Maryknoll Catholic missionaries from the United States settled in
Peru in 1943 believing they could save a "backward" Catholic Church
from poverty, a scarcity of clergy, and the threat of communism.
Instead, the missionaries found themselves transformed: within
twenty-five years, they had become vocal critics of United States
foreign policy and key supporters of liberation theology, the
preferential option for the poor, and intercultural Catholicism. In
The Maryknoll Catholic Mission in Peru, 1943-1989, Susan
Fitzpatrick-Behrens explains this transformation and Maryknoll's
influence in Peru and the United States by placing it in the
context of a transnational encounter Catholics with shared faith
but distinct practices and beliefs. Peru received among the
greatest number of foreign Catholic missionaries who settled in
Latin America during the Cold War.
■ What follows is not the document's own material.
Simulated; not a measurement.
{"material": "Pb(001) on Mo₂C(111) (ζ-Fe₂N structure)", "family": "metal films on conducting carbides and nitrides", "design": {"metal": "Pb(001)", "substrate": "Mo2C(111)"}, "interface": "Pb(001) on Mo₂C(111) (ζ-Fe₂N structure)", "metal_structure": "fcc", "model": "A clean film on a clean face, at 0 K. It is strained to a common cell with at least six of its atoms to a layer, and never to a smaller one or a multiple of that, even where the two lattices match, so it usually meets the face at many different sites. The work of adhesion is the work to part them, or twice the metal's surface energy if that is less. The contact angle follows from it by the Young–Dupré equation.", "method": "r²SCAN+rVV10 with PAW at 450 eV, in the DFT code. The learned potential PET-MAD searched for the face's reconstruction and the film's placing, and DFT relaxed the lowest that it found, with the ceramic's lower half held and the film's outer layers rigid. There is no dipole correction. Each material's crystal and surface energy, and an insulator's band edges, were calculated once beforehand, and aren't among this design's timed runs.", "check_against_measurements": {"summary": "The work of adhesion was compared with published wetting, mostly read at second hand (Samsonov 1980, Xiao 1996, Nicholas 1998, Frage 2002, and others). Nearly all is of liquid drops, whose works were divided by 0.78, the median ratio of the liquids' measured tensions to the calculated surface energies. Only six pairs on these crystals were scored, too few for a verdict. Changes between Ag, Cu, Co and Ni on TiN were 0.89 J/m² off, against 1.68 for predicting none. The one change of substrate was 2.7 J/m² off, against a single doubtful angle for Co on ZrN, so the least change is supported only for a change of metal. On TiN and TiC, Ag, Cu, Co and Sn came out 0.5 to 1.2 J/m² too high. Pairs that reacted in the laboratory or were disputed were left out, though some are allowed here, such as Co on TiC. The angle was not scored, and the height is unchecked. Those six are all on the rock salt structure. Two that were found later, Cu on Mo₂C and Ag on Ti₂SnC, were missed by 0.1 and 0.2 J/m². The second was calculated to wet fully, so its value is just twice silver's surface energy. The other structures are unchecked, as are films of Sb, Bi and compounds.", "properties": {"work of adhesion": {"bar": "missed, with an error in a change of 1.30 J/m² where at most 0.45 was allowed, on 4 independent changes where 8 were needed", "least_change_taken_as_resolved": "1.5 J/m²"}}}, "caution": "Some of these results are doubtful; see the notes after them.", "work_of_adhesion_J_per_m2": 0.93, "work_to_part_J_per_m2": 2.08, "work_to_part_before_sides_relax_J_per_m2": 2.65, "work_to_part_by_PET_MAD_J_per_m2": 1.59, "given_back_as_sides_relax_J_per_m2": {"film": 0.32, "ceramic": 0.26}, "contact_angle_degrees": 0, "metal_surface_energy_J_per_m2": 0.47, "ceramic_surface_energy_mean_of_both_faces_J_per_m2": 3.09, "first_layer_above_highest_ceramic_atom_angstrom": 1.39, "first_layer_to_nearest_ceramic_atom": {"Pb–Mo": {"least_angstrom": 2.83, "mean_angstrom": 2.95, "film_atoms": 12, "film_atoms_near_the_least": 12, "near_means_within_angstrom": 0.35}, "Pb–C": {"least_angstrom": 2.57, "mean_angstrom": 2.95, "film_atoms": 12, "film_atoms_near_the_least": 6, "near_means_within_angstrom": 0.35}}, "in_the_top_angstrom_of_a_cell_of_the_bare_face": "3 Mo and 2 C", "area_angstrom2": 146.9, "film_principal_strains": [0.0601, -0.0587], "angle_as_laid_between_film_shortest_in_plane_bond_and_face_shortest_repeat_degrees": 0.0, "k_mesh": [4, 1, 1], "crystals": ["Mo₂C is indexed in Pbcn, with a = 4.718 Å, b = 6.040 Å, c = 5.197 Å, as DFT relaxed it. It started from the Materials Project's entry mp-1552, which PET-MAD relaxed first."], "structure_relaxed_by_PET_MAD": {"cell_angstrom": [[7.02, 0.0, 0.0], [-2.495, 20.932, 0.0], [0.0, 0.0, 28.935]], "elements": ["Mo", "Mo", "Mo", "Mo", "Mo", "Mo", "Mo", "Mo", "Mo", "C", "C", "C", "C", "C", "C", "Mo", "Mo", "Mo", "Mo", "Mo", "Mo", "C", "C", "C", "C", "C", "C", "Mo", "Mo", "Mo", "Mo", "Mo", "Mo", "Mo", "Mo", "Mo", "Mo", "Mo", "Mo", "Mo", "Mo", "Mo", "Mo", "Mo", "Mo", "C", "C", "C", "C", "C", "C", "Mo", "Mo", "Mo", "Mo", "Mo", "Mo", "C", "C", "C", "C", "C", "C", "Mo", "Mo", "Mo", "Mo", "Mo", "Mo", "Mo", "Mo", "Mo", "Mo", "Mo", "Mo", "Mo", "Mo", "Mo", "Mo", "Mo", "Mo", "C", "C", "C", "C", "C", "C", "Mo", "Mo", "Mo", "Mo", "Mo", "Mo", "C", "C", "C", "C", "C", "C", "Mo", "Mo", "Mo", "Mo", "Mo", "Mo", "Mo", "Mo", "Mo", "Pb", "Pb", "Pb", "Pb", "Pb", "Pb", "Pb", "Pb", "Pb", "Pb", "Pb", "Pb", "Pb", "Pb", "Pb", "Pb", "Pb", "Pb", "Pb", "Pb", "Pb", "Pb", "Pb", "Pb", "Pb", "Pb", "Pb", "Pb", "Pb", "Pb", "Pb", "Pb", "Pb", "Pb", "Pb", "Pb", "Pb", "Pb", "Pb", "Pb", "Pb", "Pb", "Pb", "Pb", "Pb", "Pb", "Pb", "Pb"], "positions_angstrom": [[2.748, 0.836, 5.5], [-0.423, 7.814, 5.5], [3.425, 14.791, 5.5], [5.554, 0.463, 6.064], [2.382, 7.441, 6.064], [-0.789, 14.418, 6.064], [4.606, 5.487, 6.278], [1.435, 12.465, 6.278], [-1.736, 19.442, 6.278], [4.188, 2.102, 6.064], [1.017, 9.079, 6.064], [4.865, 16.057, 6.064], [2.575, 5.328, 6.086], [-0.597, 12.306, 6.086], [3.252, 19.284, 6.086], [0.549, 5.262, 6.608], [4.397, 12.239, 6.608], [1.226, 19.217, 6.608], [2.688, 3.382, 6.91], [-0.484, 10.36, 6.91], [3.365, 17.337, 6.91], [0.608, 3.217, 6.891], [4.456, 10.195, 6.891], [1.284, 17.172, 6.891], [6.092, 6.743, 7.039], [2.92, 13.72, 7.039], [-0.251, 20.698, 7.039], [5.583, 3.144, 7.264], [2.412, 10.121, 7.264], [-0.76, 17.099, 7.264], [0.728, 1.204, 7.472], [4.576, 8.181, 7.472], [1.404, 15.158, 7.472], [3.727, 0.91, 8.03], [0.555, 7.887, 8.03], [4.404, 14.865, 8.03], [2.688, 6.031, 8.271], [-0.483, 13.009, 8.271], [3.365, 19.986, 8.271], [5.586, 5.739, 8.809], [2.415, 12.717, 8.809], [-0.756, 19.694, 8.809], [0.778, 3.809, 9.06], [4.626, 10.786, 9.06], [1.455, 17.764, 9.06], [0.285, 0.193, 9.286], [4.134, 7.17, 9.286], [0.962, 14.148, 9.286], [5.719, 3.682, 9.286], [2.548, 10.659, 9.286], [-0.624, 17.637, 9.286], [3.641, 3.549, 9.51], [0.47, 10.526, 9.51], [4.318, 17.504, 9.51], [5.894, 1.664, 9.885], [2.721, 8.641, 9.885], [-0.448, 15.618, 9.881], [3.819, 1.515, 10.077], [0.647, 8.49, 10.079], [4.498, 15.467, 10.075], [2.189, 4.977, 10.079], [-0.982, 11.956, 10.076], [2.868, 18.934, 10.074], [1.737, 1.381, 10.255], [5.586, 8.358, 10.253], [2.416, 15.333, 10.25], [0.759, 6.435, 10.576], [4.606, 13.411, 10.571], [1.439, 20.393, 10.568], [3.65, 6.126, 11.055], [0.481, 13.1, 11.054], [4.331, 20.078, 11.054], [5.846, 4.325, 11.315], [2.671, 11.296, 11.316], [-0.493, 18.283, 11.31], [1.794, 3.96, 11.897], [5.639, 10.934, 11.887], [2.473, 17.909, 11.883], [3.962, 2.03, 12.11], [0.789, 9.007, 12.111], [4.639, 15.982, 12.105], [0.304, 5.394, 12.398], [4.149, 12.371, 12.39], [0.987, 19.351, 12.384], [1.893, 1.913, 12.302], [5.737, 8.89, 12.3], [2.568, 15.865, 12.29], [-0.182, 1.798, 12.474], [3.662, 8.775, 12.473], [0.494, 15.753, 12.469], [5.799, 6.875, 12.769], [2.627, 13.851, 12.766], [-0.539, 20.827, 12.762], [3.772, 6.785, 13.138], [0.604, 13.761, 13.139], [4.456, 20.736, 13.134], [5.376, 3.24, 13.078], [2.202, 10.215, 13.087], [-0.965, 17.2, 13.062], [1.75, 6.658, 13.208], [-1.422, 13.64, 13.189], [2.433, 20.613, 13.193], [3.935, 4.7, 13.475], [0.759, 11.677, 13.481], [4.614, 18.647, 13.478], [-0.226, 4.335, 14.051], [3.638, 11.309, 14.041], [0.49, 18.274, 14.034], [-1.243, 15.947, 15.289], [2.125, 12.971, 15.824], [1.912, 8.943, 15.357], [2.019, 5.615, 15.917], [1.893, 2.405, 14.898], [-0.928, 20.054, 15.745], [2.59, 16.311, 14.886], [5.783, 12.616, 15.896], [5.769, 9.416, 14.883], [5.382, 6.205, 15.763], [5.072, 1.976, 15.309], [2.693, 19.556, 15.877], [0.639, 17.657, 17.571], [2.457, 14.887, 18.279], [3.743, 10.662, 17.582], [3.606, 7.393, 18.34], [3.443, 3.734, 18.202], [4.416, 0.407, 18.462], [-2.742, 17.755, 18.054], [-1.029, 14.529, 18.486], [0.268, 10.764, 18.178], [0.091, 7.394, 18.396], [-0.155, 3.808, 17.521], [0.922, 0.751, 18.351], [0.695, 16.195, 20.958], [1.111, 12.706, 20.958], [1.526, 9.217, 20.958], [1.942, 5.728, 20.958], [2.358, 2.24, 20.958], [0.279, 19.683, 20.958], [4.205, 16.195, 20.958], [4.62, 12.706, 20.958], [5.036, 9.217, 20.958], [5.452, 5.728, 20.958], [5.868, 2.24, 20.958], [3.789, 19.683, 20.958], [2.242, 17.939, 23.435], [2.658, 14.45, 23.435], [3.073, 10.961, 23.435], [3.489, 7.473, 23.435], [3.905, 3.984, 23.435], [4.321, 0.495, 23.435], [-1.268, 17.939, 23.435], [-0.852, 14.45, 23.435], [-0.436, 10.961, 23.435], [-0.021, 7.473, 23.435], [0.395, 3.984, 23.435], [0.811, 0.495, 23.435]]}, "structure_relaxed_by_DFT": {"cell_angstrom": [[7.02, 0.0, 0.0], [-2.495, 20.932, 0.0], [0.0, 0.0, 28.935]], "elements": ["Mo", "Mo", "Mo", "Mo", "Mo", "Mo", "Mo", "Mo", "Mo", "C", "C", "C", "C", "C", "C", "Mo", "Mo", "Mo", "Mo", "Mo", "Mo", "C", "C", "C", "C", "C", "C", "Mo", "Mo", "Mo", "Mo", "Mo", "Mo", "Mo", "Mo", "Mo", "Mo", "Mo", "Mo", "Mo", "Mo", "Mo", "Mo", "Mo", "Mo", "C", "C", "C", "C", "C", "C", "Mo", "Mo", "Mo", "Mo", "Mo", "Mo", "C", "C", "C", "C", "C", "C", "Mo", "Mo", "Mo", "Mo", "Mo", "Mo", "Mo", "Mo", "Mo", "Mo", "Mo", "Mo", "Mo", "Mo", "Mo", "Mo", "Mo", "Mo", "C", "C", "C", "C", "C", "C", "Mo", "Mo", "Mo", "Mo", "Mo", "Mo", "C", "C", "C", "C", "C", "C", "Mo", "Mo", "Mo", "Mo", "Mo", "Mo", "Mo", "Mo", "Mo", "Pb", "Pb", "Pb", "Pb", "Pb", "Pb", "Pb", "Pb", "Pb", "Pb", "Pb", "Pb", "Pb", "Pb", "Pb", "Pb", "Pb", "Pb", "Pb", "Pb", "Pb", "Pb", "Pb", "Pb", "Pb", "Pb", "Pb", "Pb", "Pb", "Pb", "Pb", "Pb", "Pb", "Pb", "Pb", "Pb", "Pb", "Pb", "Pb", "Pb", "Pb", "Pb", "Pb", "Pb", "Pb", "Pb", "Pb", "Pb"], "positions_angstrom": [[2.748, 0.836, 5.5], [-0.423, 7.814, 5.5], [3.425, 14.791, 5.5], [5.554, 0.463, 6.064], [2.382, 7.441, 6.064], [-0.789, 14.418, 6.064], [4.606, 5.487, 6.278], [1.435, 12.465, 6.278], [-1.736, 19.442, 6.278], [4.188, 2.102, 6.064], [1.017, 9.079, 6.064], [4.865, 16.057, 6.064], [2.575, 5.328, 6.086], [-0.597, 12.306, 6.086], [3.252, 19.284, 6.086], [0.549, 5.262, 6.608], [4.397, 12.239, 6.608], [1.226, 19.217, 6.608], [2.688, 3.382, 6.91], [-0.484, 10.36, 6.91], [3.365, 17.337, 6.91], [0.608, 3.217, 6.891], [4.456, 10.195, 6.891], [1.284, 17.172, 6.891], [6.092, 6.743, 7.039], [2.92, 13.72, 7.039], [-0.251, 20.698, 7.039], [5.583, 3.144, 7.264], [2.412, 10.121, 7.264], [-0.76, 17.099, 7.264], [0.728, 1.204, 7.472], [4.576, 8.181, 7.472], [1.404, 15.158, 7.472], [3.727, 0.91, 8.03], [0.555, 7.887, 8.03], [4.404, 14.865, 8.03], [2.688, 6.031, 8.271], [-0.483, 13.009, 8.271], [3.365, 19.986, 8.271], [5.586, 5.739, 8.809], [2.415, 12.717, 8.809], [-0.756, 19.694, 8.809], [0.778, 3.809, 9.06], [4.626, 10.786, 9.06], [1.455, 17.764, 9.06], [0.285, 0.193, 9.286], [4.134, 7.17, 9.286], [0.962, 14.148, 9.286], [5.719, 3.682, 9.286], [2.548, 10.659, 9.286], [-0.624, 17.637, 9.286], [3.641, 3.549, 9.51], [0.47, 10.526, 9.51], [4.318, 17.504, 9.51], [5.902, 1.665, 9.881], [2.727, 8.64, 9.881], [-0.443, 15.618, 9.876], [3.824, 1.521, 10.076], [0.65, 8.497, 10.079], [4.501, 15.473, 10.072], [2.185, 4.967, 10.094], [-0.985, 11.946, 10.088], [2.866, 18.925, 10.086], [1.735, 1.389, 10.277], [5.582, 8.362, 10.277], [2.412, 15.34, 10.271], [0.748, 6.425, 10.556], [4.594, 13.401, 10.549], [1.43, 20.382, 10.551], [3.651, 6.127, 11.066], [0.483, 13.102, 11.063], [4.332, 20.082, 11.061], [5.832, 4.364, 11.304], [2.662, 11.336, 11.305], [-0.497, 18.324, 11.298], [1.775, 3.994, 11.898], [5.613, 10.963, 11.88], [2.454, 17.944, 11.88], [3.954, 2.055, 12.1], [0.775, 9.032, 12.106], [4.63, 16.007, 12.092], [0.289, 5.41, 12.392], [4.133, 12.384, 12.389], [0.976, 19.361, 12.392], [1.88, 1.928, 12.302], [5.72, 8.906, 12.302], [2.557, 15.881, 12.29], [-0.195, 1.816, 12.453], [3.646, 8.796, 12.446], [0.484, 15.769, 12.44], [5.796, 6.891, 12.776], [2.626, 13.867, 12.776], [-0.536, 20.839, 12.776], [3.764, 6.818, 13.152], [0.594, 13.791, 13.144], [4.456, 20.767, 13.142], [5.367, 3.259, 13.067], [2.188, 10.238, 13.078], [-0.972, 17.228, 13.045], [1.724, 6.724, 13.18], [-1.448, 13.703, 13.151], [2.415, 20.679, 13.158], [3.917, 4.721, 13.435], [0.733, 11.695, 13.438], [4.592, 18.668, 13.431], [-0.218, 4.323, 14.045], [3.648, 11.287, 14.038], [0.492, 18.251, 14.046], [-1.237, 15.901, 15.232], [2.105, 12.994, 15.737], [1.895, 8.924, 15.335], [2.034, 5.597, 15.867], [1.906, 2.44, 14.902], [-0.906, 20.085, 15.682], [2.577, 16.349, 14.905], [5.797, 12.588, 15.848], [5.734, 9.411, 14.923], [5.381, 6.148, 15.723], [5.093, 1.977, 15.311], [2.769, 19.58, 15.821], [0.624, 17.681, 17.452], [2.443, 14.908, 18.163], [3.604, 10.714, 17.57], [3.733, 7.457, 18.22], [3.586, 3.953, 18.261], [4.206, 0.448, 18.36], [-2.7, 17.762, 17.923], [-1.024, 14.601, 18.392], [0.151, 10.693, 18.133], [0.227, 7.31, 18.303], [-0.094, 3.781, 17.552], [0.699, 0.65, 18.267], [0.702, 16.168, 20.797], [1.118, 12.679, 20.797], [1.534, 9.19, 20.797], [1.949, 5.702, 20.797], [2.365, 2.213, 20.797], [0.286, 19.657, 20.797], [4.212, 16.168, 20.797], [4.628, 12.679, 20.797], [5.044, 9.19, 20.797], [5.459, 5.702, 20.797], [5.875, 2.213, 20.797], [3.796, 19.657, 20.797], [2.249, 17.912, 23.274], [2.665, 14.424, 23.274], [3.081, 10.935, 23.274], [3.496, 7.446, 23.274], [3.912, 3.957, 23.274], [4.328, 0.468, 23.274], [-1.261, 17.912, 23.274], [-0.845, 14.424, 23.274], [-0.429, 10.935, 23.274], [-0.013, 7.446, 23.274], [0.402, 3.957, 23.274], [0.818, 0.468, 23.274]]}, "work_of_adhesion_is_capped": "The calculated work to part is larger than the metal's own work of cohesion, so the work of adhesion is the latter. The work to part is the interface's, and a margin of under about 0.1 J/m² doesn't settle which would break first.", "notes_on_the_results": {"warnings": ["The first layer's atoms have moved sideways against one another by 1.0 Å in rms, so that layer has turned or rearranged under the rest of the film, and the results are for that structure. In PET-MAD this placing takes 1.59 J/m² to part, against a median of 1.55 for all 16."]}, "run_times": ["search of a film's placings with PET-MAD (156 atoms): 137 s on 16 vCPUs (AMD EPYC).", "r²SCAN+rVV10 relaxation of a slab, 5 runs (48 to 156 atoms): 51 to 604 s each on 16 vCPUs (AMD EPYC)."]}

It was at the heart of
liberation theology and progressive Catholicism, the center of a
radical reformist experiment initiated by a progressive military
dictatorship, and the site of a devastating civil war promoted by
the Maoist Shining Path. Maryknoll participated in all these
developments, making Peru a perfect site for understanding Catholic
missions, the role of religion in the modern world, and relations
between Latin America and the United States. This book is based on
two years of research conducted in Peru, where Fitzpatrick-Behrens
examined national and regional archives, conducted extensive
interviews with Maryknoll clergy who continued to work in the
country, and engaged in participant observation in the Aymara
indigenous community of Cutini Capilla. Her findings contest
assumptions about secularization and the decline of public religion
by demonstrating that religion continues to play a key role in
social, political, and economic development.